My recent search the Apple App Store returned more than 3,000 results for to-do list management. If you have an iPhone or iPad, take a quick scroll through the first 30 and I bet you're drawn to the ones that look simple and straightforward. Apps like Wunderlist, Clear, and TeuxDeux stand out from the crowd. We're naturally drawn to them.
Now take a look at your desktop. How many applications would you classify as simple? Probably not many and that's a problem. My definition of frustrating: When it takes you longer to figure out how to perform a task than it takes to actually perform it.
For those of us that grew up with technology, the jump from the consumer-oriented solutions we used through college to enterprise software in the workforce was particularly rough. Students generally operate with two key distinctions from their corporately-employed counterparts. First, if the IT-supplied solution is difficult to use or doesn't meet their needs, there are next-to-no repercussions for finding and using an alternative. Second, they don't have IT budgets, so that alternative is usually not an enterprise solution.
Add those together and you'll realize that many younger people enter the workforce used to simple solutions that are easy to find, easy to implement, and easy to use. They're truly simple.
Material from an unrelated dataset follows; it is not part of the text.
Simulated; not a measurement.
{"formula": "Cs2Sn2O3", "space_group": "Pnma", "property": "band gap", "method": {"name": "HSE06, without phonons or spin–orbit coupling, but for the values that name the coupling", "program": "dft", "known_error": "In our tests on 31 oxides and halides of Zn, Cd, Ga, In, Ge, Sn or Sb, HSE06's gap was nearly always narrower than the measured one, by 0.55 eV on average."}, "notes": ["HSE06's band edges were sought on its k-mesh, at points where the ground state's bands lie at or near their edges, and where its own levels pointed to a narrower gap. So a place that symmetry doesn't fix is usually taken from those bands, and is only rough.", "The change that spin–orbit coupling makes to the gap is from HSE06 made self-consistent with it.", "Coordinates of k are in the reciprocal axes of the conventional cell."], "structure": {"cell": {"a": 13.623, "b": 6.087, "c": 8.839}, "sites": [["Cs", "4c", 0.0934, 0.25, 0.1662], ["Cs", "4c", 0.3701, 0.25, 0.9693], ["Sn", "4c", 0.1318, 0.25, 0.7221], ["Sn", "4c", 0.303, 0.25, 0.4226], ["O", "4c", 0.1587, 0.25, 0.4944], ["O", "8d", 0.2264, 0.5026, 0.7691]], "relaxed_in": "r²SCAN+rVV10", "starting_structure": "a measured one from the Crystallography Open Database"}, "values": {"band_gap_eV": 3.41, "gap_type": "indirect", "valence_top_at": "near k = (0, 0, 0.2)", "conduction_bottom_at": "near k = (0, 0.3, 0.32)", "least_direct_gap_eV": 3.45, "least_direct_gap_at": "near k = (0, 0.25, 0.25)", "band_gap_with_spin_orbit_eV": 3.41, "least_direct_gap_with_spin_orbit_eV": 3.45}, "ground_state": {"method": "r²SCAN+rVV10", "program": "dft", "energy_above_hull_meV_per_atom": 0, "band_gap_eV": 2.84, "band_gap_with_spin_orbit_eV": 2.84, "magnetic_order": "none"}, "run_times": {"this_property": ["HSE06 single point with band energies (28 atoms, 18 k-points, bands at 9 k-points): 61 s on 32 vCPUs (AMD EPYC).", "HSE06 single point with band energies (28 atoms, 6 k-points, bands at 3 k-points): 35 s on 16 vCPUs (AMD EPYC).", "HSE06+SOC single point with band energies (28 atoms, 6 k-points, bands at 3 k-points): 4.3 min on 32 vCPUs (AMD EPYC).", "Together these used 3.0 vCPU-hours."]}}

Here's what that means for you. Let's assume you've taken a design thinking approach to make sure a new solution meets the real needs of your employees.
First, the latest solutions are only as good as the awareness you build around them. There's tremendous inertia to overcome in the enterprise and many people will just assume they're stuck. They'll hate the feeling and potentially the job. Second, once they've discovered the solution you told them about, its imperative they can start using it quickly. That means no complicated setup instructions that span reams of printed pages. Finally, you've invested a lot of resources in bringing the solution to your users. It needs to be simple to use. The promise of technology in the workplace is in simplifying the process. Somewhere along the way, we collectively lost track of that. Simple, well-designed solutions make it easy for your workers, young and more experienced, to think about how to do their jobs better, not how to make it easier to perform tasks in software.